* [Assignment] Transcribe the data below verbatim from the line with "Task: estimate the HSE06+D3" to the line with "Q: What does evGW0". Include both of those lines.

* [Task material]
• • •

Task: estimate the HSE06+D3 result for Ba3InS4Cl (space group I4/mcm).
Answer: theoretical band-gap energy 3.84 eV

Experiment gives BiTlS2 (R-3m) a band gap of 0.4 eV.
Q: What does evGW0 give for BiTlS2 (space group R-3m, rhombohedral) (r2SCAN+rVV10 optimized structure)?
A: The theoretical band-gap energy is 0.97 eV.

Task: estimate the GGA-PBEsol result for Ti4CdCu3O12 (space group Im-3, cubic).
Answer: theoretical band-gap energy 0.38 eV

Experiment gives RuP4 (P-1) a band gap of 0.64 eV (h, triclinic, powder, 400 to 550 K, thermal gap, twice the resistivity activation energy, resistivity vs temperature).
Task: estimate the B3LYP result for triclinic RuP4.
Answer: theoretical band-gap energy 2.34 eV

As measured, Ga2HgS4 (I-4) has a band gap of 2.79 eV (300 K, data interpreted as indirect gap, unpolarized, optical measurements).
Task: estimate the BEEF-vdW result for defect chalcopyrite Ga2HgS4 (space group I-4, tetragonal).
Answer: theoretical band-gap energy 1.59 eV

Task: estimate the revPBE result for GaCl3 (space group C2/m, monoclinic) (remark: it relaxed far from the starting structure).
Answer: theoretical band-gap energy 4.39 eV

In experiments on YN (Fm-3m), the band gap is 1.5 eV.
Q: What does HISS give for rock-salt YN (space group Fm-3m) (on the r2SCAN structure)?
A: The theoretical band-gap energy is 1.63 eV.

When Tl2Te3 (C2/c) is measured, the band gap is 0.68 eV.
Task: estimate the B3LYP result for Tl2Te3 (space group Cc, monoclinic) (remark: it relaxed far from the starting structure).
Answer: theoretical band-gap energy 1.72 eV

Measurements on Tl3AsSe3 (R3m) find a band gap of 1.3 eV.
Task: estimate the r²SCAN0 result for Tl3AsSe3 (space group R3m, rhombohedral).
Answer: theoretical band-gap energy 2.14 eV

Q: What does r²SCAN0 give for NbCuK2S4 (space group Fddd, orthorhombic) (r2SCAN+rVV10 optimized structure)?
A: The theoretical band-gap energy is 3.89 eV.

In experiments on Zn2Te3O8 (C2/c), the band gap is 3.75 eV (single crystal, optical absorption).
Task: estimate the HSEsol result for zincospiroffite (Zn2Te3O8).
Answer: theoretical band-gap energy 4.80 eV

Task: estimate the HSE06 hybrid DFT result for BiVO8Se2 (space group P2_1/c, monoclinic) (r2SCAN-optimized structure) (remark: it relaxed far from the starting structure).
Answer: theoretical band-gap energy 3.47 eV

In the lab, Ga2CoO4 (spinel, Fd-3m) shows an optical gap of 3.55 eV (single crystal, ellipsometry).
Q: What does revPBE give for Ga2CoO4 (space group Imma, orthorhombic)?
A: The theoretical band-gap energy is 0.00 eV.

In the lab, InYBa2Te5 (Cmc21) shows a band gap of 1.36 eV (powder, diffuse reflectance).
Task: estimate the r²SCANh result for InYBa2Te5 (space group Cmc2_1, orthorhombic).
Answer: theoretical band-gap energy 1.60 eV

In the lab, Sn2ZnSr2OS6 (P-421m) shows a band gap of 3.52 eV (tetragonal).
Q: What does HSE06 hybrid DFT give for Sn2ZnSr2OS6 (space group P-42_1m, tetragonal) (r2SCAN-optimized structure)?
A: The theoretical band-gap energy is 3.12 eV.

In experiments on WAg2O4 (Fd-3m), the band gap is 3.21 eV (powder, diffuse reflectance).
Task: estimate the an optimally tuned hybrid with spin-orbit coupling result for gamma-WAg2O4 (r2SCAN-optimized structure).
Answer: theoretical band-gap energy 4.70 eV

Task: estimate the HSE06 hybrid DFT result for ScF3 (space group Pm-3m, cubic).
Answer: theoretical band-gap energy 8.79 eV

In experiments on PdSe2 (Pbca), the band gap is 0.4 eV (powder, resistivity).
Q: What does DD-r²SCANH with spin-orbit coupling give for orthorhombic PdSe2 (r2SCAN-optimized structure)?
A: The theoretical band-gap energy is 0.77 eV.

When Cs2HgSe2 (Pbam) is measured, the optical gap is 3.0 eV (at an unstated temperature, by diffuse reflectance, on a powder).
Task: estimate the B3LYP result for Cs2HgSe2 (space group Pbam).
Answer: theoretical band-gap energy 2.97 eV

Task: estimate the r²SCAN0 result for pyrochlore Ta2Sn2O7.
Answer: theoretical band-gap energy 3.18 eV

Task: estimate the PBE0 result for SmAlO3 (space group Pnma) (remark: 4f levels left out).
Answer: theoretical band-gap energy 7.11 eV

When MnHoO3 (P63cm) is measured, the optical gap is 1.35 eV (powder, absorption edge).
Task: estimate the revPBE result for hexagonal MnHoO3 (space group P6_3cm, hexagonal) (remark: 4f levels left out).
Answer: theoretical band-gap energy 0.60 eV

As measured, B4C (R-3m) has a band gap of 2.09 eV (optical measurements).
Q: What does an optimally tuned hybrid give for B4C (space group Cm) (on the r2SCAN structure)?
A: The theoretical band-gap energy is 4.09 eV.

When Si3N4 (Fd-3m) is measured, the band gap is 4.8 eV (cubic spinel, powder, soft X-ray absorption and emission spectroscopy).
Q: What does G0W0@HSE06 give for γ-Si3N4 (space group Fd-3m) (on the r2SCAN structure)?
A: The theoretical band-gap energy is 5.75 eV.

• • •

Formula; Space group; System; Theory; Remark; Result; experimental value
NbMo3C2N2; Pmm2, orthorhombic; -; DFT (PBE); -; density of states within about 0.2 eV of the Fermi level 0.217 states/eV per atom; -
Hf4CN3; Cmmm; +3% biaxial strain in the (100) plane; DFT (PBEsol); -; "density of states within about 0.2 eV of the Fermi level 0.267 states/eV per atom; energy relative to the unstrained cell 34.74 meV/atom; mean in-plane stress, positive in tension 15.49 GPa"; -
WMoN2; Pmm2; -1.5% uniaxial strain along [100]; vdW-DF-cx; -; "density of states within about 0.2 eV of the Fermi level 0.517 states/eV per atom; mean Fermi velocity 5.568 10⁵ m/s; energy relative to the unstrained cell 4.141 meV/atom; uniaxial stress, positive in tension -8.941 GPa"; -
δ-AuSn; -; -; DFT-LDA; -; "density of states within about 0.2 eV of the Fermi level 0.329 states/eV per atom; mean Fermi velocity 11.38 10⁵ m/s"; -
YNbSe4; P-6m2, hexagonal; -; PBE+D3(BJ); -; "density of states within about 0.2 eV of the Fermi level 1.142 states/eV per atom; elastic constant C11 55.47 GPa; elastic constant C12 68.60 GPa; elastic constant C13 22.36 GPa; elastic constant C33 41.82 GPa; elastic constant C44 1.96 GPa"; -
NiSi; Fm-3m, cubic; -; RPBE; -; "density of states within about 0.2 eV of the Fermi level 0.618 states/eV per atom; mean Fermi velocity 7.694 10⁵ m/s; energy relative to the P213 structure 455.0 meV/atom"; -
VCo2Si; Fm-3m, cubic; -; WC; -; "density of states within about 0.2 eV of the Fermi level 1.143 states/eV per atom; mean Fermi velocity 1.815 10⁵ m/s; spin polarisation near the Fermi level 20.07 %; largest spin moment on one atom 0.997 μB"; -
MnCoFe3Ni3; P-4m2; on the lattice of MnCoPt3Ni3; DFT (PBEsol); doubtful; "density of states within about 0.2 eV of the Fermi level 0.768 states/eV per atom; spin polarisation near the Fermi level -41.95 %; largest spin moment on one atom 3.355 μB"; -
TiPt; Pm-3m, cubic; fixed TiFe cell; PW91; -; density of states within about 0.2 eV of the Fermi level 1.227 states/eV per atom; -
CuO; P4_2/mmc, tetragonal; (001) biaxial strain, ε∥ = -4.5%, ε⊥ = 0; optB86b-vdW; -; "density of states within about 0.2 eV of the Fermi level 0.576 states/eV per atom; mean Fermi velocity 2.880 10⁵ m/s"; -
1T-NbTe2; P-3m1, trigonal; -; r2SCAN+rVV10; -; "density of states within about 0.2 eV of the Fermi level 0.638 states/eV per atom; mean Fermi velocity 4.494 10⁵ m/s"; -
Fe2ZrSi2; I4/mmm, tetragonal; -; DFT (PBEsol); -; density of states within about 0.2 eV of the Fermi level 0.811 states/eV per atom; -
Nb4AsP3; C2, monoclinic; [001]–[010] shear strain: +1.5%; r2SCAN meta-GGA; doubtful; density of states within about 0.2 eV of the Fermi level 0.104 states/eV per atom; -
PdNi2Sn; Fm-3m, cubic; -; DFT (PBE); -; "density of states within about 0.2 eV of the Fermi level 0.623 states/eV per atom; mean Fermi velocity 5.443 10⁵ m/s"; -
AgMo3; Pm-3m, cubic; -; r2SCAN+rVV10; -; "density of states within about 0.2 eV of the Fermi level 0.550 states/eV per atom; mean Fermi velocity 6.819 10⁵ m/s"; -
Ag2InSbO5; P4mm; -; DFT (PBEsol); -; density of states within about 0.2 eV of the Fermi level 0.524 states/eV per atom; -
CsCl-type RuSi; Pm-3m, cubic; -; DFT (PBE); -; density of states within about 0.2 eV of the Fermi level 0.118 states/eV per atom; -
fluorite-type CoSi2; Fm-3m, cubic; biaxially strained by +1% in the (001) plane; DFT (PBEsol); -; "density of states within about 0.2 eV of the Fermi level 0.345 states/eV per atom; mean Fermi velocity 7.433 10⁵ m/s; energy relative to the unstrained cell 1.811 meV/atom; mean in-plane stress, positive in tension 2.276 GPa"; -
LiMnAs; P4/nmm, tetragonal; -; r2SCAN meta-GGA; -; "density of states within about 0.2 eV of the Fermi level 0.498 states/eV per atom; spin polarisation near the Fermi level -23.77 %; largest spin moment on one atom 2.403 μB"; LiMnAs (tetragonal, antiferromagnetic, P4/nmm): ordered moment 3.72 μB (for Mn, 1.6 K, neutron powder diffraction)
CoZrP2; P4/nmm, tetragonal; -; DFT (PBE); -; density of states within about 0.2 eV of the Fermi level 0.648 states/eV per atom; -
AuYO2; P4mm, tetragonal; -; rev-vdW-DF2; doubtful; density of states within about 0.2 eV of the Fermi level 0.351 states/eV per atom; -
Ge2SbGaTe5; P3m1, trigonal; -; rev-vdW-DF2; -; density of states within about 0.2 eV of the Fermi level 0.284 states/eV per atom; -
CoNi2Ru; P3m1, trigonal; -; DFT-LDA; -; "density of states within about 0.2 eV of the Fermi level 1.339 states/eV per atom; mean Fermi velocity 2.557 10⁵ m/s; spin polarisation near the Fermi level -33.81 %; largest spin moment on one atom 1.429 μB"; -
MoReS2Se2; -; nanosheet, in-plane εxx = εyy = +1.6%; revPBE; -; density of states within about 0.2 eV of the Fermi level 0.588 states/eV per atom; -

• • •

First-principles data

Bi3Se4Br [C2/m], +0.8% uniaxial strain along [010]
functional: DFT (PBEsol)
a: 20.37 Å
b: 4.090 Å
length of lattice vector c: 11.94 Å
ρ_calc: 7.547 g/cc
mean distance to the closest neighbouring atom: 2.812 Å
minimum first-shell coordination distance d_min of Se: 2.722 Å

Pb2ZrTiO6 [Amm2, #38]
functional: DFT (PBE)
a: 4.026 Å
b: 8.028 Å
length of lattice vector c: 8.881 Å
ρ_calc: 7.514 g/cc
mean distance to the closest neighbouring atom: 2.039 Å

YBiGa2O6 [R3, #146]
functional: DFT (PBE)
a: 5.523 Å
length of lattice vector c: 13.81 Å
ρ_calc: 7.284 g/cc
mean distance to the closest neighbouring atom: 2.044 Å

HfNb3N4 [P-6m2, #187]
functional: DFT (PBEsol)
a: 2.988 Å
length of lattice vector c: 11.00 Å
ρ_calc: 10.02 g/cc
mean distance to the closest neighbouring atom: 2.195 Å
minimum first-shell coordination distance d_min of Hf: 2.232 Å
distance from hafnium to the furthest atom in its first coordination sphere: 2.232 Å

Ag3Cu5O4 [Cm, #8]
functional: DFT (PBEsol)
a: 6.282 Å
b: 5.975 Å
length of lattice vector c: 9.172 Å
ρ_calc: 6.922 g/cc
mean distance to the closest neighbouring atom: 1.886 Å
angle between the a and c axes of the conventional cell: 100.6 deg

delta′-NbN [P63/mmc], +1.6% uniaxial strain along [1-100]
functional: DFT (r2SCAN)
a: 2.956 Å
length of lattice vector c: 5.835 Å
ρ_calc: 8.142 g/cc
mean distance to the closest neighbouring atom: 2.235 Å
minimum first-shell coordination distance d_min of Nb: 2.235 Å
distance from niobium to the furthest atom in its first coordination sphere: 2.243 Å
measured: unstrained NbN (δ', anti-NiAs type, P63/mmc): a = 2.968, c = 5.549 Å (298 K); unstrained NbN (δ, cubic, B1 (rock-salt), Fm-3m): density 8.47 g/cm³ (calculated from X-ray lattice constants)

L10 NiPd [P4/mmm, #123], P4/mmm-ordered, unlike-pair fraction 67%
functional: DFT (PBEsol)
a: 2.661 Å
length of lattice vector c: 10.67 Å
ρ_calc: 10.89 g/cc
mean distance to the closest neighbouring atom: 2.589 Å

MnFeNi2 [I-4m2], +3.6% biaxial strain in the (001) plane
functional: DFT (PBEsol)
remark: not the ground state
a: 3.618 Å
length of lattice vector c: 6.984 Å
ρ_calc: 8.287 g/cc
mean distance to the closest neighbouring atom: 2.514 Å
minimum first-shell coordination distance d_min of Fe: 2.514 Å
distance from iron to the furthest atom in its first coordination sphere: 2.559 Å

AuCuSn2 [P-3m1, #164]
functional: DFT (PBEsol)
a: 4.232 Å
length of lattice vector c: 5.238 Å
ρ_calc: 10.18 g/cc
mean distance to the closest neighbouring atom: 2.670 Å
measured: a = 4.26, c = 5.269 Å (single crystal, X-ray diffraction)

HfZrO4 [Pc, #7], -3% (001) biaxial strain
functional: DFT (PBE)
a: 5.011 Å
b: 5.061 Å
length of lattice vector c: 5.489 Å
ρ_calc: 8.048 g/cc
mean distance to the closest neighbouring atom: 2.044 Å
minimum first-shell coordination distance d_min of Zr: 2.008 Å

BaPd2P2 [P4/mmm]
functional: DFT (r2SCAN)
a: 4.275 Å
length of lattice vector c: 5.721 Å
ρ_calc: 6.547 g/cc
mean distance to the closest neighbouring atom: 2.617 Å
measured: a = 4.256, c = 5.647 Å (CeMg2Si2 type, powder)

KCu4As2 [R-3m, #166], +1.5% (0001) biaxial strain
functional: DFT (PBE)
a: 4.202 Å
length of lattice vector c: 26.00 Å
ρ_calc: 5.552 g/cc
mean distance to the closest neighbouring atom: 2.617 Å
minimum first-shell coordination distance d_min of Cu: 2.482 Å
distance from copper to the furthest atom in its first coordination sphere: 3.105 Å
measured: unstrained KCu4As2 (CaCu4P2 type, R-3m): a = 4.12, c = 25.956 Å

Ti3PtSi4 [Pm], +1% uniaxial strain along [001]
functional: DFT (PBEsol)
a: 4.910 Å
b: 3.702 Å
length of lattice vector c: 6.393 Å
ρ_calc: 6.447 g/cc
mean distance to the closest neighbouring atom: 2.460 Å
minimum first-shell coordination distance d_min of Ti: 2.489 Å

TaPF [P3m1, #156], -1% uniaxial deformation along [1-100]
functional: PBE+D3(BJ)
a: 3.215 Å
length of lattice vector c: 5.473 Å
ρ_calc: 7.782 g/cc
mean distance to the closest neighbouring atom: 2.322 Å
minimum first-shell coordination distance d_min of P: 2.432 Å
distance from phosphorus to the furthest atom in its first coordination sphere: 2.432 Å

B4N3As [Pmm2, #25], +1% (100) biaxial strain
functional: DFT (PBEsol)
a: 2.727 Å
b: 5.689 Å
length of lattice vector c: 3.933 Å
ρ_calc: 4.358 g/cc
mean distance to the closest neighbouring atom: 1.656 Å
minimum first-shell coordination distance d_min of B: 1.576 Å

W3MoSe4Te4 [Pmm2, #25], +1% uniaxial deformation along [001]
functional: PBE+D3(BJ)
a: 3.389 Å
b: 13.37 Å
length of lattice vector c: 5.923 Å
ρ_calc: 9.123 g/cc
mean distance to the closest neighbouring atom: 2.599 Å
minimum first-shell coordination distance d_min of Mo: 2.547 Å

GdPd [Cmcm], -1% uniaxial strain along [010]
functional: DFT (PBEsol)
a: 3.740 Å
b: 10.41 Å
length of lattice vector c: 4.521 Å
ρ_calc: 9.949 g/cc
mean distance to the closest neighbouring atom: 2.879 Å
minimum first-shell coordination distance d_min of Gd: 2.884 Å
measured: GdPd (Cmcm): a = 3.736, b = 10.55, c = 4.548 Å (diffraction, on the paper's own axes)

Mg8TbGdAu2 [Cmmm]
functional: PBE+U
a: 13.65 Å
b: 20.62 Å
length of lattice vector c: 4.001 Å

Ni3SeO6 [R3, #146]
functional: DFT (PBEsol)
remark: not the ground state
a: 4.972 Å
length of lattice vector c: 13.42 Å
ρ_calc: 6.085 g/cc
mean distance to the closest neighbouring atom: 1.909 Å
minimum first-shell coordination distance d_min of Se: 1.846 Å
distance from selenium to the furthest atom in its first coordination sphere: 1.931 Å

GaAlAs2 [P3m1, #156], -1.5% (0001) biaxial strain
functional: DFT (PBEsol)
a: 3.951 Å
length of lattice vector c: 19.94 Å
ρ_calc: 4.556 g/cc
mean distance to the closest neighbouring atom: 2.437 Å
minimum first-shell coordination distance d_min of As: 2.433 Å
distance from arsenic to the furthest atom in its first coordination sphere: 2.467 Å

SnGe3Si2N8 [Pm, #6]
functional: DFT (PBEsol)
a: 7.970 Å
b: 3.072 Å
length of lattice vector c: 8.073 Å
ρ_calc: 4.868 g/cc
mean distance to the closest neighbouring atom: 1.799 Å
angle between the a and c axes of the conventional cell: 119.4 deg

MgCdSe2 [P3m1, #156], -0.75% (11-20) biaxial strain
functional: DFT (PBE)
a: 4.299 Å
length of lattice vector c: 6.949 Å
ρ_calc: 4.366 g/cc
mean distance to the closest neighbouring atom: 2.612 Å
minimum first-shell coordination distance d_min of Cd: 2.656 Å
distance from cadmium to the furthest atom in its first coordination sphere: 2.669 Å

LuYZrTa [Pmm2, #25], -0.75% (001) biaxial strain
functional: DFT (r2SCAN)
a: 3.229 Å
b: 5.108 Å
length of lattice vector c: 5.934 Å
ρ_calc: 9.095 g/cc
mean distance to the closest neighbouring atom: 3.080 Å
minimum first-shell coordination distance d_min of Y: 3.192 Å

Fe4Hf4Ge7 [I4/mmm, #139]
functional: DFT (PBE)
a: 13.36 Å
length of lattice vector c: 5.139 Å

• • •

* [Output for this exercise]
Task: estimate the HSE06+D3 result for Ba3InS4Cl (space group I4/mcm).
Answer: theoretical band-gap energy 3.84 eV

Experiment gives BiTlS2 (R-3m) a band gap of 0.4 eV.
Q: What does evGW0 give for BiTlS2 (space group R-3m, rhombohedral) (r2SCAN+rVV10 optimized structure)?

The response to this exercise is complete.